San Francisco Bay Guardian
May 1998

"The strongest film on the bill (the films were currated by Katy Kavanagh) was Salt Flat Pieces (1998), by Alex Ketley and Christian Burns. A man dressed in a gray suit and goggles dances with his briefcase across Utah's sea of salt. In one section, the precise modern balletics performed on-screen were mirrored by Ketley onstage. Another slow-motion, film only sequence features the man drop-kicking his briefcase and doing a series of elaborate falls evoking the spirit of corporate hysteria and bipolar downsizing. In the case of Salt Flat Pieces, the quality of the stage and the filmic choreography was equally strong, the two media contributing to a consistent mood. The film component emphasized the kinesthetic aspect of the movement, while the live dancing drew out the sparse visuals of the film: a gorgeous thing."

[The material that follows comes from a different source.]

# Simulated properties of Mn2Zn3Cu2Ni2Cl18, polymorph F2 (part 2 of 6)

The nominal charges in Mn2Zn3Cu2Ni2Cl18 are Mn +2, Zn +2, Cu +2, Ni +2 and Cl -1. A structure search gave the polymorphs and their orderings their names. “The learned potential” is the interatomic potential of that search. PET-MAD and PET-OMat are open learned potentials, and are named wherever they're used. Our DFT code, like VASP, is a plane-wave DFT code. These logs supplement a report on the compound, whose other calculations supply the inputs that aren't derived here.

San Francisco Bay Guardian
May 1999

"The nice thing about being an interdisciplinary choreographer is that you can bring your performance installations to places other than dance spaces, which is just what The Foundry is doing this weekend. The extraordinary new company led by Christian Burns and Alex Ketley offers a new and, Burns adds, final version of their earlier dances Salt Flat Pieces and Current Form. The dances were performed as two separate pieces most recently at Dancers' Group's Edge Festival 1999, but now the two have become one with added sections, imagery, projections, and theatrical elements. The 5000 square feet of the JennJoy Gallery provide the backdrop for The foundry's moving and thoughtful washes, waves, and windows of dance; a treat for those who have seen the works in progress and for those who've yet to bask in their warm light."